* **YOUR OBJECTIVE**:
Look through the records below and copy each line that includes the word "doubtful".

* **INFORMATION PROVIDED**:
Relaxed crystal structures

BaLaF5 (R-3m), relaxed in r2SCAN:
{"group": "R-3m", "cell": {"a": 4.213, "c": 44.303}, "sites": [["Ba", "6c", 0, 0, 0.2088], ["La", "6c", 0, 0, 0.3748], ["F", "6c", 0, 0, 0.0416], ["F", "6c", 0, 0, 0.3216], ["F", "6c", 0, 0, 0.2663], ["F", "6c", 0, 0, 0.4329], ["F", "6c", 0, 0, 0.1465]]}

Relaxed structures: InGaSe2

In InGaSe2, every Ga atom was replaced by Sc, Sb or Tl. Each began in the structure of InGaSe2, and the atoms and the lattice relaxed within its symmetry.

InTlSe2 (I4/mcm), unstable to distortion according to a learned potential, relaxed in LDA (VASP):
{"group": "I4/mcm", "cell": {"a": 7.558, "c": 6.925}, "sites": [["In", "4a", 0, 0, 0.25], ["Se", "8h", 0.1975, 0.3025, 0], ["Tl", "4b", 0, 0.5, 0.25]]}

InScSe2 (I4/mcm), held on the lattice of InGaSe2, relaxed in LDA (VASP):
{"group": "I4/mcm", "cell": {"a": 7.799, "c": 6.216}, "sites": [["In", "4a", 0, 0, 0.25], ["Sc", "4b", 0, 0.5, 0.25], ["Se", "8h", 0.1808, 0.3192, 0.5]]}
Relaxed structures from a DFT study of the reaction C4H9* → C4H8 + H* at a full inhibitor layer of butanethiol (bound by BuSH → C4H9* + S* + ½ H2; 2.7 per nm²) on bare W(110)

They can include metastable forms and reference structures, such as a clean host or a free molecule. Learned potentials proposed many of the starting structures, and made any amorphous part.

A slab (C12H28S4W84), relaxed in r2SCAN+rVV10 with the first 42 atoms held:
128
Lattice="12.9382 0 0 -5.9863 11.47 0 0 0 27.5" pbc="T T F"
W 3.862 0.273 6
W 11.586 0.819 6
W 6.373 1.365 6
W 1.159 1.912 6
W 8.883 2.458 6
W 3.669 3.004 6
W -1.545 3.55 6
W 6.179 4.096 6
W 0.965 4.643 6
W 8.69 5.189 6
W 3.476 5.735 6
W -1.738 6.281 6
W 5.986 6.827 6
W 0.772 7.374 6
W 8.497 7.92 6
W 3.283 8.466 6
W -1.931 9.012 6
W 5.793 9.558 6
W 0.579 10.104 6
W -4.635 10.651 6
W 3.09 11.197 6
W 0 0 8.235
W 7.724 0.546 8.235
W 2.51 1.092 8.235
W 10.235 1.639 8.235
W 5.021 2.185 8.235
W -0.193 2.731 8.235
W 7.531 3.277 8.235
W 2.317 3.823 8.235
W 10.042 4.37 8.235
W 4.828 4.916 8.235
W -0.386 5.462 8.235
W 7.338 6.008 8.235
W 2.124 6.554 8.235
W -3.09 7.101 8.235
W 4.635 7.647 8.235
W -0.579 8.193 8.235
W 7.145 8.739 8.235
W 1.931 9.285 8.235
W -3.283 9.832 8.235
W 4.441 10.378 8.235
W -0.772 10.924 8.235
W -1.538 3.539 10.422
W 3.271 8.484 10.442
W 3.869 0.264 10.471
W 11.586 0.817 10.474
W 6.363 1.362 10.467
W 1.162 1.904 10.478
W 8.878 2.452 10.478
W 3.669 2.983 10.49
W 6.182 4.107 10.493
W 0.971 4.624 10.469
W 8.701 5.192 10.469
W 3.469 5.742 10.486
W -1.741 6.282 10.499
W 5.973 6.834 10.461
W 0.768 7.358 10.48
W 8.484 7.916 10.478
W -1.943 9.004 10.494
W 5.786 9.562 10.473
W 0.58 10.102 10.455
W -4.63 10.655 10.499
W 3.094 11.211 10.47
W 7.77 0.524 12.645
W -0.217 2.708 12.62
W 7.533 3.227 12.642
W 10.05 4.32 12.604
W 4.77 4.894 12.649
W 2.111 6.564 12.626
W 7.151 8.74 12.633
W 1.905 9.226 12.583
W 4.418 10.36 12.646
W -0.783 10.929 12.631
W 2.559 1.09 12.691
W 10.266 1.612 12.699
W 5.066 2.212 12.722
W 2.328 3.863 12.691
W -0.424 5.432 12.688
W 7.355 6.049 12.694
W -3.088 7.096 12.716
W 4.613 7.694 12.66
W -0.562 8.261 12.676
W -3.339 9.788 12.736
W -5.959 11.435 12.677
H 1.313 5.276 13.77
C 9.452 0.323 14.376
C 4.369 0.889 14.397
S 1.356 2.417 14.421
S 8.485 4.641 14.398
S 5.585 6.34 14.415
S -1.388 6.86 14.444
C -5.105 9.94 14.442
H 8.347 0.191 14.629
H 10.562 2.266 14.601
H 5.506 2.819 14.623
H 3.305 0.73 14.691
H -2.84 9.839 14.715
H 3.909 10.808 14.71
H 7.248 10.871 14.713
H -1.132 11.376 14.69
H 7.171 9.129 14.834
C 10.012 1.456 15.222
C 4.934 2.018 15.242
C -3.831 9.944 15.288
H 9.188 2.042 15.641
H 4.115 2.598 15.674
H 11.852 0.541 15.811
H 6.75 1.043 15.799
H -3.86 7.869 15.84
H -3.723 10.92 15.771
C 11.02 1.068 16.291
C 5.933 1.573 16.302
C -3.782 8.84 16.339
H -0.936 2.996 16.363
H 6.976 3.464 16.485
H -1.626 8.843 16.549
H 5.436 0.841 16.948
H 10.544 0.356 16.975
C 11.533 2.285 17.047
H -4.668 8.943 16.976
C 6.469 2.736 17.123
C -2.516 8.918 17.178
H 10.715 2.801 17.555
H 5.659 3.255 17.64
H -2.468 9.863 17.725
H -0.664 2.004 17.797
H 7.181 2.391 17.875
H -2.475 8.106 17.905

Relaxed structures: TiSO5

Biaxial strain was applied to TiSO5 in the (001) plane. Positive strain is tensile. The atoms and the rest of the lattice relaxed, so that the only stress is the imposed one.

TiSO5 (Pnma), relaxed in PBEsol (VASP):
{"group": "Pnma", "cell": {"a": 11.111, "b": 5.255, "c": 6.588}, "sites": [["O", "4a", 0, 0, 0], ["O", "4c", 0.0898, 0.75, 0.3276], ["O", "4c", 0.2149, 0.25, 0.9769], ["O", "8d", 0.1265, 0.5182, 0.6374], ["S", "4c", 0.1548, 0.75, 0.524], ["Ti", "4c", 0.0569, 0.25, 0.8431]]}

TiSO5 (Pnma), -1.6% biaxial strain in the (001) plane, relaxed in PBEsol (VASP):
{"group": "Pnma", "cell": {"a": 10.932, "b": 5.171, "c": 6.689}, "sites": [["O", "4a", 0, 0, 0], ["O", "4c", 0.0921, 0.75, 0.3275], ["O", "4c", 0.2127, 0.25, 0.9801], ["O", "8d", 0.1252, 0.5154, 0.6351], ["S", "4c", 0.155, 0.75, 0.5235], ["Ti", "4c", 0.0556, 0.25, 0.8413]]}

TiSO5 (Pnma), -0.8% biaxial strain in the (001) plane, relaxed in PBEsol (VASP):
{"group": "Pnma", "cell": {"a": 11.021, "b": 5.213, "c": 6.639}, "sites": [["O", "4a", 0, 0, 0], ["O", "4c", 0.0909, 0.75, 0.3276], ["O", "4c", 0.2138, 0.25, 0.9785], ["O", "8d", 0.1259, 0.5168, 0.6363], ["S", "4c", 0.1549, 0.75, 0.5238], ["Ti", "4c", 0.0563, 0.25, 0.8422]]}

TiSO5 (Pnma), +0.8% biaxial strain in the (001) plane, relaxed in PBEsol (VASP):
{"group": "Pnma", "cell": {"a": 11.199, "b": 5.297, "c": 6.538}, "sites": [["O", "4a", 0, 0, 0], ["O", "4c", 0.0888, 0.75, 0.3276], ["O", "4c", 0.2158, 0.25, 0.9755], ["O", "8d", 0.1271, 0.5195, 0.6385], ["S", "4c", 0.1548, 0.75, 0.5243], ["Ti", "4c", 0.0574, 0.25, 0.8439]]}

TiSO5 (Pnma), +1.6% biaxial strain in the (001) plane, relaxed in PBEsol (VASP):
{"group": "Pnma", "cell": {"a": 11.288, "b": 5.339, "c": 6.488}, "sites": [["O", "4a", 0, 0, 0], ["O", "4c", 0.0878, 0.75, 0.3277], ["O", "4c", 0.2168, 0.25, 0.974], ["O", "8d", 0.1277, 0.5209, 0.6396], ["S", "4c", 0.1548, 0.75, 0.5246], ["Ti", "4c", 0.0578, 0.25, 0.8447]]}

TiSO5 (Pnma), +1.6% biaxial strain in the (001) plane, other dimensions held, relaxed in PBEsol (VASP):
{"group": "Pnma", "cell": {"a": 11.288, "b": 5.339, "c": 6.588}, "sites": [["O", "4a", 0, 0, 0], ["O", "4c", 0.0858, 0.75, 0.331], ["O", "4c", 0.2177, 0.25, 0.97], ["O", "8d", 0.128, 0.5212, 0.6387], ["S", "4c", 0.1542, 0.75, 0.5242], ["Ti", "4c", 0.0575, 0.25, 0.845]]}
...
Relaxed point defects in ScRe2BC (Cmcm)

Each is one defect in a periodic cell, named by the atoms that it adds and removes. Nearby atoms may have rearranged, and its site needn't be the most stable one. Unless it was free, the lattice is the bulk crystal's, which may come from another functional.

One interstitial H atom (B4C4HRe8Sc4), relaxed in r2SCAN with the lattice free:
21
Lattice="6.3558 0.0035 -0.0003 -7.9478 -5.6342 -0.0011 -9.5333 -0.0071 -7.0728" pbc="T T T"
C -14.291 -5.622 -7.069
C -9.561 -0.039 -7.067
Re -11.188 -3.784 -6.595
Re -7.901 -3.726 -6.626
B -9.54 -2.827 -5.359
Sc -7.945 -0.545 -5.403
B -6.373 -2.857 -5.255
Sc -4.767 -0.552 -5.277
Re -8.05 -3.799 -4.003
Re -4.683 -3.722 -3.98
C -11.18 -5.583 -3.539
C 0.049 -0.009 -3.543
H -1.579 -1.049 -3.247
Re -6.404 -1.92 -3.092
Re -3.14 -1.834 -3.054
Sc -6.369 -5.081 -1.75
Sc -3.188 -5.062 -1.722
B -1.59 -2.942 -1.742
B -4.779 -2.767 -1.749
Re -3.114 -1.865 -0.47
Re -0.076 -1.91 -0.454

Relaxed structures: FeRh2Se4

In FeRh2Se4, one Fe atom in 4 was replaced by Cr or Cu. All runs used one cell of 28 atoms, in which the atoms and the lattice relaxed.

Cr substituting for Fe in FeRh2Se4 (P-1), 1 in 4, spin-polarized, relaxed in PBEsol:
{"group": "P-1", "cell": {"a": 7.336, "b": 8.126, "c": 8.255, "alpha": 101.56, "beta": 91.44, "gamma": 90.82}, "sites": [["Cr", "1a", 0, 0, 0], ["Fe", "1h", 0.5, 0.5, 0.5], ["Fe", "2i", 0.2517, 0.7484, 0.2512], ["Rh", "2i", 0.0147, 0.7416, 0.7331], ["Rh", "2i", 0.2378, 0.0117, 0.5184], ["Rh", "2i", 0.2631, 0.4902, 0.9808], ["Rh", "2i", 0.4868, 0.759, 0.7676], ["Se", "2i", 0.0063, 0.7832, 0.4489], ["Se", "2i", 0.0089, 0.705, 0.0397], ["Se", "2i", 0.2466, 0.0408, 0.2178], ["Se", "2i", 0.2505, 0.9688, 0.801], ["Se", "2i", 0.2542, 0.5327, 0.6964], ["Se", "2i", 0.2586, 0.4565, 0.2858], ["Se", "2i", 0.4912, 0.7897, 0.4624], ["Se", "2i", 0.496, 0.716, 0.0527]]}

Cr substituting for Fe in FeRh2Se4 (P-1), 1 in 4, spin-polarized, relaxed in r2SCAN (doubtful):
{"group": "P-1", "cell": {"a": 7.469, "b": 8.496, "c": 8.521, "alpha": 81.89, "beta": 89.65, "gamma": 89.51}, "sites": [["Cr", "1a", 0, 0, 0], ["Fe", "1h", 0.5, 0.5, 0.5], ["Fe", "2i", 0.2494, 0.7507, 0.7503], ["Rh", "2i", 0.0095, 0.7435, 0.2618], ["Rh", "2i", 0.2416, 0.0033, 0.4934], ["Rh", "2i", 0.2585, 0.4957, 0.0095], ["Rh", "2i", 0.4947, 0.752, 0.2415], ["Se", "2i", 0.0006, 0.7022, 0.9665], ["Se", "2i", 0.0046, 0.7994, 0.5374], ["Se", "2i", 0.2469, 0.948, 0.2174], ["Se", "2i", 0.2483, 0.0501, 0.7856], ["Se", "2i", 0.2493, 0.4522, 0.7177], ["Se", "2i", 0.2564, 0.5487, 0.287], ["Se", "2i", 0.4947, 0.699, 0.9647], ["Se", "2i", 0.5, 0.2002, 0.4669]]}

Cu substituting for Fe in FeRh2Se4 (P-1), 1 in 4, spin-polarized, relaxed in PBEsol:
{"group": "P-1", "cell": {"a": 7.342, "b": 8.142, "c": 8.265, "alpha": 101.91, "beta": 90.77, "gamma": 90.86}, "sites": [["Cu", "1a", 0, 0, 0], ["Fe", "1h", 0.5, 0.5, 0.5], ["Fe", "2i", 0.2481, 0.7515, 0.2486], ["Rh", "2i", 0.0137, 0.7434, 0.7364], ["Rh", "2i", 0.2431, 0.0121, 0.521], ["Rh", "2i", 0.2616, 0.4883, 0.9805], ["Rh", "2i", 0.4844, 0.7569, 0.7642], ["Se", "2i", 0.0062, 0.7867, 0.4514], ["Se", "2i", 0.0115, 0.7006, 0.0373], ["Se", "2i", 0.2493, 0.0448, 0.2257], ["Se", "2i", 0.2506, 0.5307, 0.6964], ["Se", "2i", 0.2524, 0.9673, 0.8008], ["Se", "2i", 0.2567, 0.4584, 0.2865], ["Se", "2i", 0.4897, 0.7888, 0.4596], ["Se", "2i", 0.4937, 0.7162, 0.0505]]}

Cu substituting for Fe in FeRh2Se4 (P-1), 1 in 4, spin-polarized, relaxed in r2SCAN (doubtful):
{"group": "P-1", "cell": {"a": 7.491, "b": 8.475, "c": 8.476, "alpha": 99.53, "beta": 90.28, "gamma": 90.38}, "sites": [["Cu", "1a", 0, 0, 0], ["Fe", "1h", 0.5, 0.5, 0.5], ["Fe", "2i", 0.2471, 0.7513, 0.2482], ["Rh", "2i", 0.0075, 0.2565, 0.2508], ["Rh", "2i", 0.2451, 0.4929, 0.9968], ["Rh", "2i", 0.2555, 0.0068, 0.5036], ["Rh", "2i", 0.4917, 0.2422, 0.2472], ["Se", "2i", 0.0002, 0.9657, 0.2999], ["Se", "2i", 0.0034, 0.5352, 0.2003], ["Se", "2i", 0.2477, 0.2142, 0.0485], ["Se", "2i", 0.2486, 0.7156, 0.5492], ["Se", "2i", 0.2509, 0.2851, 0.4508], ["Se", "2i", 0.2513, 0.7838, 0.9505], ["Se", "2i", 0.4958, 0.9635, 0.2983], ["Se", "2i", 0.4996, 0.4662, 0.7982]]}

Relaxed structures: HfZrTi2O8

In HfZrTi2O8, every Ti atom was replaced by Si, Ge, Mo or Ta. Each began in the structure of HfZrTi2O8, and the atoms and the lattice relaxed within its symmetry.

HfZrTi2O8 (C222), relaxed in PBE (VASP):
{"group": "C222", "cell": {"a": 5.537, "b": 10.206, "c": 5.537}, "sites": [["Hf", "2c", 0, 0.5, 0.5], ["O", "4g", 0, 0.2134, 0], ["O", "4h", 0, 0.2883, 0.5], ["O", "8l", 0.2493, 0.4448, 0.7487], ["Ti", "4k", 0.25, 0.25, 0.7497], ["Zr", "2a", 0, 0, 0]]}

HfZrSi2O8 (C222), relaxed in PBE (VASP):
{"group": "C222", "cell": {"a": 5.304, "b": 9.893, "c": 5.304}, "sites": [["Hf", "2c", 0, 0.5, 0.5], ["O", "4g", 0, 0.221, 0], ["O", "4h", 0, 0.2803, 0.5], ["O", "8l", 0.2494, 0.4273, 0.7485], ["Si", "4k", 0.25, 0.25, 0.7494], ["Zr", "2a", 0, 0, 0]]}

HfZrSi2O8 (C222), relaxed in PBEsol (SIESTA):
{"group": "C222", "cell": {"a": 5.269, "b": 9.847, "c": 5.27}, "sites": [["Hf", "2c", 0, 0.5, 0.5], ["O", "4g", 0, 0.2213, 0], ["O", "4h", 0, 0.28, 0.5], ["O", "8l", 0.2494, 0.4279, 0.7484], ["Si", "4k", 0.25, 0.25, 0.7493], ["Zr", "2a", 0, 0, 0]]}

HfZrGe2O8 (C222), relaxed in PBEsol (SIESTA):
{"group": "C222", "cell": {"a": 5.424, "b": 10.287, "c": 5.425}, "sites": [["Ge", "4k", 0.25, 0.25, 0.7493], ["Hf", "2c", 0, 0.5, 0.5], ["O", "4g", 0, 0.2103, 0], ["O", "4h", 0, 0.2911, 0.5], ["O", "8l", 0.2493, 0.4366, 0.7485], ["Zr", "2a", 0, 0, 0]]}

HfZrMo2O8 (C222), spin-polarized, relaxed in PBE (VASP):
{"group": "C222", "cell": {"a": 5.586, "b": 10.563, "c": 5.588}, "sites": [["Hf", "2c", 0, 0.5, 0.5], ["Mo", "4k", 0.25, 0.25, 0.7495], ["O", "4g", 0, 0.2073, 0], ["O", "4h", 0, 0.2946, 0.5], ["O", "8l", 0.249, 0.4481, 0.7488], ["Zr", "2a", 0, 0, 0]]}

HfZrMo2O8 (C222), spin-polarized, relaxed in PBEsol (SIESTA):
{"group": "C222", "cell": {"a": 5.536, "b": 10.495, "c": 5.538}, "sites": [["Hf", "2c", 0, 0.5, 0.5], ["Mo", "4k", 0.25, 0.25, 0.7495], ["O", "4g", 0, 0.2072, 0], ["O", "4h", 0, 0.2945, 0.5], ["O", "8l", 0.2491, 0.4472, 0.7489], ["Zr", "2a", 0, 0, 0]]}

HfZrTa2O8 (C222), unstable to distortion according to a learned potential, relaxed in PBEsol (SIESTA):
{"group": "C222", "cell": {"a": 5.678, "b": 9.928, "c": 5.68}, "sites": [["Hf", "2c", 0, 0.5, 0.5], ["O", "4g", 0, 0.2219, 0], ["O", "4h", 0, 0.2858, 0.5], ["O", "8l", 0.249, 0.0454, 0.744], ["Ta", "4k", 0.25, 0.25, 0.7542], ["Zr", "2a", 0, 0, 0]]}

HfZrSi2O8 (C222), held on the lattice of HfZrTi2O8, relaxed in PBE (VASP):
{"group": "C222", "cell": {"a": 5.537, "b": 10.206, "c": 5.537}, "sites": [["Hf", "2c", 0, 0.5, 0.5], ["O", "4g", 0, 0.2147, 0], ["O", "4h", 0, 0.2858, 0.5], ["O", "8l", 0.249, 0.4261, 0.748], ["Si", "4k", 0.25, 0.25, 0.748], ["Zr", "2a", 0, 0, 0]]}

* **TASK OUTPUT**:
Cr substituting for Fe in FeRh2Se4 (P-1), 1 in 4, spin-polarized, relaxed in r2SCAN (doubtful):
Cu substituting for Fe in FeRh2Se4 (P-1), 1 in 4, spin-polarized, relaxed in r2SCAN (doubtful):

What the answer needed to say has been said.